Index pipelines and query pipelines are not connected to a specific collection by default. Index profiles and query profiles are configurations that create consistent endpoints for indexing and querying, each with a specific pipeline and collection.

* [Index Profiles](/docs/5/fusion/getting-data-in/indexing/index-pipelines/index-profiles) work with index pipelines for getting content into the system.
* [Query Profiles](/docs/5/fusion/getting-data-out/query-basics/query-pipelines/query-profiles) work with query pipelines for user queries.

### Field Editor UI

The Fusion UI includes a space under Collections to edit Fields. The Fusion UI includes a space under Collections to edit Fields.
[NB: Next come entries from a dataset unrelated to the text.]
Relaxed structures: I4/mmm NbPd3(001) on C2/c Bi2Se3O10(100)

4 cells of NbPd3(001) on 1 of Bi2Se3O10(100), with [010] along [010]; the film is strained by +3.0% and −4.8% in the plane and +1.4% along its normal. The learned potential PET-MAD placed the film on the substrate, for up to three pairs of terminations. DFT then relaxed up to 6 Å on each side of the interface, with the rest of the substrate held and the rest of the film rigid, and the same atoms of each slab alone.

The interface (12 Bi, 12 Nb, 60 O, 36 Pd and 18 Se atoms), relaxed in r2SCAN+rVV10:
138
Lattice="7.4169 0 0 0 8.0286 0 0 0 48" pbc="T T F"
O 2.731 4.581 6.916
O 4.825 6.294 7.439
Se 4.048 4.921 7.772
O 5.055 3.587 7.987
O 6.053 1.399 9.204
Se 0.421 3.93 9.327
Se 6.616 7.856 9.368
O 3.583 4.991 9.452
O 0.79 5.569 9.583
Bi 4.644 2.897 10.168
O 1.562 3.025 10.209
Bi 2.533 6.809 10.27
O 5.446 7.113 10.38
O 6.557 3.883 10.542
O 0.48 0.028 10.573
O 2.877 0.779 11.836
O 4.517 4.747 12.015
O 5.398 1.629 12.084
O 2.052 5.735 12.059
Bi 0.954 1.98 12.155
Bi 6.289 6.097 12.221
O 2.705 3.248 12.836
Se 4.204 0.907 13.024
O 4.59 7.267 13.025
Se 3.153 4.854 13.073
O 0.087 3.872 13.493
O 7.329 7.886 13.493
O 1.726 1.313 14.607
O 5.691 5.327 14.607
Se 6.581 3.958 14.866
Se 0.836 7.972 14.866
O 5.691 2.588 15.125
O 1.726 6.603 15.125
O 7.329 0.029 16.238
O 0.087 4.043 16.238
O 4.645 0.603 16.711
Se 3.155 2.959 16.654
O 2.772 4.617 16.711
Se 4.262 6.973 16.654
Bi 6.337 1.843 17.519
Bi 1.079 5.857 17.519
O 1.956 2.198 17.615
O 5.461 6.212 17.615
O 4.435 3.033 17.869
O 2.982 7.047 17.869
O 6.691 3.907 19.13
O 0.726 7.921 19.13
O 5.665 0.728 19.384
O 1.752 4.742 19.384
Bi 2.629 1.083 19.479
Bi 4.788 5.097 19.479
O 0.937 2.323 20.288
Se 0.554 3.981 20.344
O 6.48 6.337 20.288
Se 6.863 7.996 20.344
O 3.621 2.897 20.76
O 3.796 6.911 20.76
O 1.982 0.337 21.874
O 5.434 4.352 21.874
Se 4.545 2.982 22.133
Se 2.872 6.997 22.133
O 5.434 1.613 22.392
O 1.982 5.627 22.392
O 3.621 3.068 23.505
O 3.796 7.082 23.505
Se 0.656 2.095 23.933
Se 7.025 6.074 23.959
O 6.561 7.726 23.983
O 1.036 3.676 24.507
Bi 4.869 0.778 24.824
O 1.637 1.077 24.844
O 6.599 2.216 24.893
Bi 2.899 5.069 24.866
O 5.828 5.302 24.855
O 0.895 6.168 25.171
O 3.417 6.902 26.349
O 4.741 3.215 26.413
Bi 6.97 3.879 26.499
O 5.798 7.755 26.77
Bi 1.181 0.346 26.937
O 2.357 4.134 26.853
O 3.104 1.482 27.233
O 0.432 2.181 27.329
Se 3.498 3.117 27.611
Se 4.453 7.21 27.702
O 4.84 5.638 28.31
Se 6.071 2.066 29.307
O 1.267 0.126 29.628
O 2.747 5.857 29.95
O 6.699 6.094 29.927
Nb 4.69 5.769 30.515
Pd 2.38 3.799 30.726
Pd 6.895 3.999 30.726
Pd 3.229 0.161 30.817
Nb 0.866 1.646 30.79
Nb 1 6.351 30.786
Pd 5.967 0.057 30.854
Nb 4.553 2.3 31.238
Pd 0.839 0.081 32.923
Pd 2.598 2.103 32.936
Pd 6.486 2.153 32.938
Pd 4.551 4.207 32.915
Pd 6.406 6.126 32.899
Pd 2.743 6.174 32.95
Pd 0.891 4.195 33.047
Pd 4.568 0.137 33.119
Pd 4.549 2.201 34.922
Nb 2.706 0.125 34.993
Nb 6.426 0.146 34.995
Pd 0.859 2.131 34.984
Nb 2.713 4.174 34.992
Nb 6.432 4.163 34.957
Pd 4.583 6.142 34.98
Pd 0.848 6.187 34.952
Pd 0.862 0.14 36.972
Pd 4.57 0.14 36.972
Pd 2.716 2.146 37
Pd 6.424 2.146 37
Pd 0.862 4.154 36.972
Pd 4.57 4.154 36.972
Pd 2.716 6.161 37
Pd 6.424 6.161 37
Pd 2.714 0.14 39.014
Pd 6.422 0.14 39.014
Nb 0.863 2.149 39.031
Nb 4.571 2.149 39.031
Pd 2.714 4.154 39.014
Pd 6.422 4.154 39.014
Nb 0.863 6.163 39.031
Nb 4.571 6.163 39.031
Pd 0.861 0.14 40.919
Pd 4.57 0.14 40.919
Pd 2.715 2.147 40.908
Pd 6.424 2.147 40.908
Pd 0.861 4.155 40.919
Pd 4.57 4.155 40.919
Pd 2.715 6.161 40.908
Pd 6.424 6.161 40.908

The strained slab of I4/mmm NbPd3(001) alone (12 Nb and 36 Pd atoms), relaxed in r2SCAN+rVV10:
48
Lattice="7.4169 0 0 0 8.0286 0 0 0 23.04" pbc="T T F"
Pd 2.695 4.007 6.503
Pd 6.405 4.007 6.503
Pd 2.696 8.022 6.502
Pd 6.404 8.022 6.502
Nb 0.843 1.998 6.577
Nb 4.551 2.001 6.577
Nb 0.843 6.015 6.577
Nb 4.551 6.013 6.577
Pd 2.696 2 8.515
Pd 6.405 2 8.516
Pd 2.697 6.014 8.515
Pd 6.405 6.014 8.516
Pd 0.842 4.007 8.554
Pd 4.551 4.007 8.553
Pd 0.842 8.021 8.553
Pd 4.551 8.021 8.554
Pd 0.842 2 10.581
Pd 4.551 2 10.581
Nb 2.697 4.007 10.596
Nb 6.405 4.007 10.596
Pd 0.842 6.014 10.581
Pd 4.551 6.014 10.581
Nb 2.697 8.021 10.596
Nb 6.405 8.021 10.596
Pd 2.697 1.999 12.604
Pd 6.405 1.999 12.604
Pd 0.843 4.007 12.575
Pd 4.551 4.007 12.575
Pd 2.697 6.013 12.604
Pd 6.405 6.013 12.604
Pd 0.843 8.021 12.575
Pd 4.551 8.021 12.575
Nb 0.844 2.001 14.634
Nb 4.552 2.001 14.634
Pd 2.695 4.007 14.617
Pd 6.403 4.007 14.617
Nb 0.844 6.016 14.634
Nb 4.552 6.016 14.634
Pd 2.695 8.021 14.617
Pd 6.403 8.021 14.617
Pd 2.696 2 16.511
Pd 6.405 2 16.511
Pd 0.843 4.007 16.522
Pd 4.551 4.007 16.522
Pd 2.696 6.014 16.511
Pd 6.405 6.014 16.511
Pd 0.843 8.022 16.522
Pd 4.551 8.022 16.522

Descriptions for these fields can be found in the Field Type Definitions section of the [Solr Reference Guide](/docs/5/fusion/reference/solr-reference-guide) associated with your Fusion release.

Field options displayed in the UI include:

* **Dynamic** checkbox (cannot change via UI)
* **Field Name** (cannot change via UI)
* **Field Type** (a preset value is shown that can be changed using edit mode)
* Checkboxes for **Indexed**, **Stored**, **Multivalued**, **Required**
* Text field to enter a **Default Value**
* **Copy Fields** uses the plus sign to add rows (**static** can copy to `raw_content` or `text`; **dynamic** can copy to any `raw_content`/`text` or any other dynamic field)
* **Advanced** toggles checkboxes for **Doc Values**, **Omit Norms**, **Omit Positions**, **Omit term freq and positions**, **Term Vectors**, **Term Positions**, **Term Offsets**

## Automated Solr backups

You can schedule backups of Solr collections, store the backups for a configurable period of time, and restore these backups into a specified Fusion cluster when needed.
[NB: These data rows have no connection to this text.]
O 11.914 11.7 -0.743
O 17.096 11.653 -0.738
O 4.454 13.418 -0.731
O 9.575 13.425 -0.745
O 14.751 13.412 -0.733
O 1.554 14.961 -0.745
O 6.713 14.969 -0.738
O 11.848 14.965 -0.744
O 4.236 16.143 -0.732
O 9.373 16.162 -0.718
O 6.99 17.893 -0.713
O 1.674 20.574 -0.731
Li 2.53 4.478 -0.191
Li 12.844 13.35 -0.083
Li 7.781 4.455 -0.01
Li 5.116 8.934 0.012
Li 10.259 8.946 0.019
Li 15.405 8.889 -0.004
Li 2.567 13.364 0.019
Li 7.706 13.361 0.008
Li 5.138 17.82 -0.01
Nb 5.329 5.984 0.579
Nb 10.304 5.958 0.735
Nb 2.544 10.407 0.709
Nb 7.69 10.41 0.689
Nb 12.842 10.401 0.71
Nb 5.143 14.834 0.719
Nb 10.269 14.856 0.705
O 3.526 5.939 1.564
O 5.867 7.499 1.562
O 10.962 7.492 1.607
O 13.834 9.044 1.591
O 3.587 9.067 1.58
O 8.714 9.077 1.582
O 6.039 10.225 1.598
O 11.166 10.23 1.597
O 8.383 11.946 1.562
O 6.136 13.471 1.605
O 8.611 14.659 1.603
O 5.828 16.378 1.588
Li 10.259 11.905 2.122
Li 7.768 7.453 2.238
Li 5.12 11.869 2.287
Li 7.71 10.339 4.291

A periodic cell (Li16NNb16O47, charge +4, atomic moments summing to 0.8 μB), relaxed in r2SCAN:
80
Lattice="-5.1376 -8.8986 0 -10.2753 0 0 -5.1376 -2.9662 -9.2559" pbc="T T T"
Li -12.8 -7.441 -9.203
Li -10.226 -2.985 -9.2
Nb -17.733 -10.306 -8.675
Nb -15.371 -6 -8.683
Nb -10.319 -5.841 -8.567
Nb -12.9 -10.372 -8.5
O -17.275 -8.788 -7.665
O -12.306 -8.777 -7.681
O -9.219 -7.212 -7.705
O -14.654 -4.384 -7.703
O -9.625 -4.342 -7.657
O -14.555 -10.568 -7.622
O -14.496 -7.245 -7.592
O -11.913 -6.163 -7.591
O -6.787 -5.921 -7.572
O -11.893 -2.826 -7.633
O -9.303 -10.358 -7.468
O -6.664 -2.695 -7.456
Li -10.558 -8.394 -7.25
Li -12.75 -4.492 -6.912
Li -7.802 -4.266 -6.92
Li -15.431 -8.927 -6.836
Nb -7.614 -7.184 -6.431
N -9.734 -9.955 -6.264
Nb -5.07 -3.291 -6.341
Nb -12.94 -7.435 -6.171
Nb -10.342 -2.968 -6.19
O -8.899 -9.16 -5.555
O -11.184 -7.756 -5.362
O -16.133 -10.34 -5.291
O -13.905 -8.795 -5.307
O -16.397 -7.631 -5.334
O -8.449 -5.961 -5.267
O -13.567 -5.899 -5.296
O -6.144 -4.377 -5.284
O -11.327 -4.343 -5.331
O -13.777 -3.189 -5.295
O -8.64 -3.206 -5.332
Li -10.345 -5.922 -4.752
Li -5.157 -5.984 -4.495
Li -12.825 -1.61 -4.514
Li -8.057 -1.549 -4.459
Nb -15.524 -8.866 -3.892
Nb -12.876 -4.468 -3.863
Nb -7.728 -4.446 -3.882
Nb -10.298 -8.76 -3.797
O -7.075 -2.868 -3.064
O -4.23 -1.343 -3.087
O -11.985 -9.061 -3.025
O -6.92 -9.075 -3.031
O -14.818 -7.347 -3.012
O -9.533 -7.321 -2.985
O -11.855 -5.843 -3.003
O -6.768 -5.787 -2.964
O -4.265 -4.654 -2.981
O -9.436 -4.573 -2.973
O -12.209 -2.907 -3.007
O -9.317 -1.306 -2.989
Li -10.338 -2.857 -2.457
Li -12.941 -7.365 -2.378
Li -5.167 -2.969 -2.336
Li -7.68 -7.407 -2.215
Nb -5.188 -5.926 -1.553
Nb -10.243 -5.812 -1.64
Nb -2.621 -1.471 -1.59
Nb -7.747 -1.426 -1.589
O -3.629 -2.828 -0.753
O -8.394 -8.833 -0.662
O -11.206 -7.315 -0.727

The following guide uses Google Kubernetes Engine (GKE) for examples and assumes you used the setup scripts in the [fusion-cloud-native](https://github.com/lucidworks/fusion-cloud-native) repository to install Fusion.

<AccordionGroup>
  <Accordion title="Solr backups using cloud provider storage options">
    The standard approach of using a provider-specific Persistent Volume Claim (PVC) for storing collection backups ensures consistency in configuration. However, this method does not leverage the unique storage features offered by each cloud provider. For instance, Google Cloud provides Google Cloud Storage, which includes additional features such as access control management, various storage tiers, and other capabilities that are not available when using a PVC. To take advantage of these features, Solr instances running within Fusion require additional provider-specific information.
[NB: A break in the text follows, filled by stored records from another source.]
Relaxed structures from a DFT study of Zn on Al's site near the interface of amorphous Al2O3 on amorphous InGaZn4O7

They can include metastable forms and reference structures, such as a clean host or a free molecule. Learned potentials proposed many of the starting structures, and made any amorphous part.

A periodic cell (Al51Ga11In11O155Zn45, charge +1), relaxed in r2SCAN:
273
Lattice="11 0 0 0 11 0 0 0 25.5228" pbc="T T T"
O 2.176 0.316 0.041
Al 3.616 1.349 0.066
Zn 3.571 4.391 0.052
Zn 0.548 1.327 0.193
O 5.521 3.899 0.179
O 8.559 7.758 0.183
Zn 2.274 6.945 0.349
Al 10.681 4.584 0.362
Zn 10.521 7.908 0.43
Zn 5.09 8.645 0.383
Ga 6.646 0.509 0.509
O 6.998 9.736 0.592
In 7.556 5.825 0.657
O 3.208 8.832 0.795
Zn 8.618 2.319 1.42
O 2.995 5.6 1.455
O 6.016 7.208 1.45
O 3.962 1.873 1.724
O 10.424 1.567 1.84
O 6.877 1.373 2.121
O 7.763 4.001 2.07
O 0.868 7.612 2.105
In 7.752 8.466 2.125
O 10.848 4.483 2.159
In 5.707 3.204 2.272
Zn 4.465 6.519 2.388
Zn 1.354 5.717 2.584
O 8.709 6.627 2.597
Zn 2.366 8.886 2.619
Zn 10.718 10.902 2.775
O 9.547 9.375 2.969
Ga 3.052 0.956 3.059
O 1.677 10.673 3.061
Zn 0.329 2.782 3.173
O 4.87 4.878 3.342
Zn 10.477 7.674 3.524
In 8.948 4.829 3.642
O 3.805 7.911 3.638
O 6.964 9.611 3.669
Zn 6.319 0.626 3.844
O 2.156 2.427 3.823
O 4.403 10.985 3.844
O 5.51 2.5 4.381
Zn 5.279 8.953 4.431
O 1.954 5.483 4.46
Ga 8.671 10.027 4.609
O 10.197 3.37 4.726
In 3.415 3.857 4.667
O 10.301 0.18 4.791
Zn 5.735 5.768 4.843
O 0.939 8.383 4.866
O 9.955 6.319 5.062
Zn 2.621 7.318 5.096
Zn 1.065 10.339 5.133
O 7.562 5.03 5.276
O 7.701 0.464 5.365
O 6.349 7.397 5.595
Zn 4.304 0.531 5.712
In 0.382 4.836 5.756
O 8.917 8.663 5.825
Zn 9.447 1.585 5.909
Ga 8.133 6.872 5.919
O 4.655 4.65 6.099
O 2.449 0.229 6.184
In 6.461 3.249 6.151
O 5.111 9.777 6.194
O 1.845 3.579 6.644
In 10.758 7.967 6.6
O 3.31 7.762 6.858
Zn 6.675 10.818 6.909
O 5.413 1.467 7.041
Zn 1.524 1.653 6.992
O 8.206 2.482 7.138
Zn 5.371 8.2 7.27
O 0.603 6.186 7.427
Zn 2.779 9.612 7.44
O 0.781 9.481 7.522
O 10.708 1.489 7.573
O 8.742 6.891 7.74
Zn 4.691 5.112 7.975
O 6.282 4.059 8.195
Zn 2.364 6.802 8.228
O 6.728 9.574 8.408
Zn 9.74 2.889 8.541
Ga 1.998 3.83 8.507
O 5.616 6.756 8.515
Zn 4.243 1.198 8.576
Zn 0.05 10.859 8.639
Zn 7.014 2.357 8.767
Zn 7.317 5.636 8.849
O 2.552 2.098 8.868
Zn 10.262 5.742 8.927
O 3.858 10.305 8.919
O 3.128 5.129 9.105
In 8.372 8.51 9.158
O 8.805 4.491 9.326
O 0.4 4.006 9.372
O 9.507 10.168 9.667
O 5.714 1.415 9.908
O 2.38 7.73 9.862
O 8.576 2.061 10.047
Zn 5.691 10.246 10.064
O 10.428 7.168 10.232
O 1.148 10.966 10.278
O 7.533 7.071 10.402
Zn 5.522 7.268 10.387
In 2.849 9.607 10.705
Ga 8.562 0.396 10.8
In 2.155 1.711 10.976
Ga 1.075 7.263 11.046
Ga 8.418 3.688 11.096
Zn 3.472 5.141 11.243
O 4.796 8.853 11.206
O 6.602 3.944 11.306
Zn 0.409 4.383 11.338
O 7.186 10.355 11.302
Ga 5.411 2.514 11.357
O 3.703 3.212 11.439
Zn 10.782 9.995 11.431
O 3.532 0.339 11.743
Zn 8.978 6.934 11.722
O 9.613 4.935 11.811
O 4.958 6.175 11.922
O 1.679 5.747 11.995
O 1.191 8.815 12.035
O 0.714 2.657 12.139
O 9.761 0.437 12.177
O 9.405 8.679 12.565
O 8.441 2.648 12.85
Zn 6.465 5.323 12.765
Zn 4.746 7.93 13
Zn 7.734 9.599 13.004
O 5.647 1.673 13.08
Ga 10.173 2.009 13.126
Al 4.168 0.531 13.36
O 8.031 6.245 13.57
O 3.038 7.435 13.746
Zn 10.959 8.586 13.7
Zn 9.676 5.27 13.769
Al 1.977 6.05 13.986
Ga 7.112 2.429 14.102
Zn 1.582 2.67 14.138
Zn 4.316 3.256 14.075
O 6.422 8.335 14.063
O 3.202 1.649 14.225
O 2.715 4.407 14.193
O 0.185 6.657 14.158
O 4.381 9.994 14.178
O 6.193 4.093 14.321
O 0.189 1.256 14.409
O 10.5 3.706 14.376
O 7.231 10.682 14.572
O 1.062 9.623 14.84
Al 7.61 7.315 14.952
Zn 2.835 8.914 14.967
Al 5.813 9.776 15.214
Al 0.302 0.014 15.569
O 7.779 1.915 15.763
O 9.121 7.805 15.794
O 1.766 5.997 15.911
Al 8.086 0.201 15.994
Al 5.901 4.787 16.046
O 4.327 5.687 16.002
Al 0.137 6.741 16.002
O 9.661 10.441 15.999
O 4.582 3.248 16.132
Al 10.744 3.774 16.101
Al 2.912 4.472 16.117
O 1.479 3.255 16.236
O 6.785 6.402 16.183
O 5.322 0.163 16.533
O 10.096 5.414 16.562
O 3.274 8.321 16.723
O 6.44 8.928 16.672
O 7.391 4.179 16.988
Al 9.739 8.963 16.973
O 0.849 0.576 17.07
Al 4.826 1.785 17.092
O 0.333 8.175 17.089
O 9.833 2.881 17.249
Al 3.532 6.537 17.422
Al 1.61 2.021 17.528
Al 7.939 2.538 17.533
Al 8.58 5.35 17.56
O 7.701 0.07 17.746
Al 6.424 7.465 17.771
O 3.269 1.53 17.92
O 3.039 4.747 17.901
Al 1.929 8.613 17.852
Al 6.064 10.25 17.962
O 6.141 2.355 18.197
O 5.05 6.523 18.428
O 7.797 6.61 18.533
O 2.405 7.159 18.671
O 9.451 9.44 18.666
O 2.177 10.042 18.822
O 1.089 2.962 18.919
O 8.768 1.925 19.113
Al 10.193 3.077 19.114
O 9.187 4.59 19.114
O 5.946 8.816 19.05
Al 8.917 0.157 19.242
Al 3.306 0.337 19.235
O 5.067 0.132 19.312
Al 2.502 4.209 19.473
Al 5.73 3.109 19.72
O 3.929 3.124 20.09
O 6.461 4.698 20.066
O 1.13 5.289 20.099
Al 5.193 5.936 20.088
Al 9.98 8.52 20.066
Al 8.177 5.631 20.158
O 0.708 8.411 20.163
O 10.658 0.255 20.264
Al 2.002 6.962 20.366
Al 1.162 10.147 20.42
O 9.301 7.015 20.47
Al 5.027 8.653 20.567
O 7.737 10.81 20.563
O 3.572 5.584 20.651
O 2.435 0.423 20.784
Al 6.082 0.352 20.842
O 10.536 3.02 20.953
O 3.297 8.35 20.991
O 5.882 2.072 21.143
O 5.851 7.172 21.191
Al 0.577 4.341 21.443
Al 10.735 1.42 21.682
O 9.511 9.197 21.659
O 5.29 9.995 21.662
Al 4.227 2.645 21.843
O 8.38 5.548 22.037
O 2.2 3.749 22.071
O 1.831 6.642 22.164
Al 9.021 7.301 22.2
Al 8.386 10.489 22.236
O 0.941 10.077 22.364
O 9.223 1.129 22.532
Al 3.289 5.341 22.523
Al 2.344 0.321 22.579
O 3.948 1.156 22.774
O 4.712 4.087 22.822
Al 2.969 8.081 22.763
O 6.828 0.328 23.021
O 1.058 1.613 22.959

    Refer to the Solr documentation for detailed information on the [repositories available for configuring collection backups](https://solr.apache.org/guide/solr/latest/deployment-guide/backup-restore.html#backuprestore-storage-repositories). Each repository type comes with specific configuration options and features. Generally, you will need to integrate the provider-specific configuration into the `solr.xml` configuration file and ensure that the appropriate library or module for the provider is included in the Solr classpath. This step is necessary for the repository implementation to resolve correctly at runtime.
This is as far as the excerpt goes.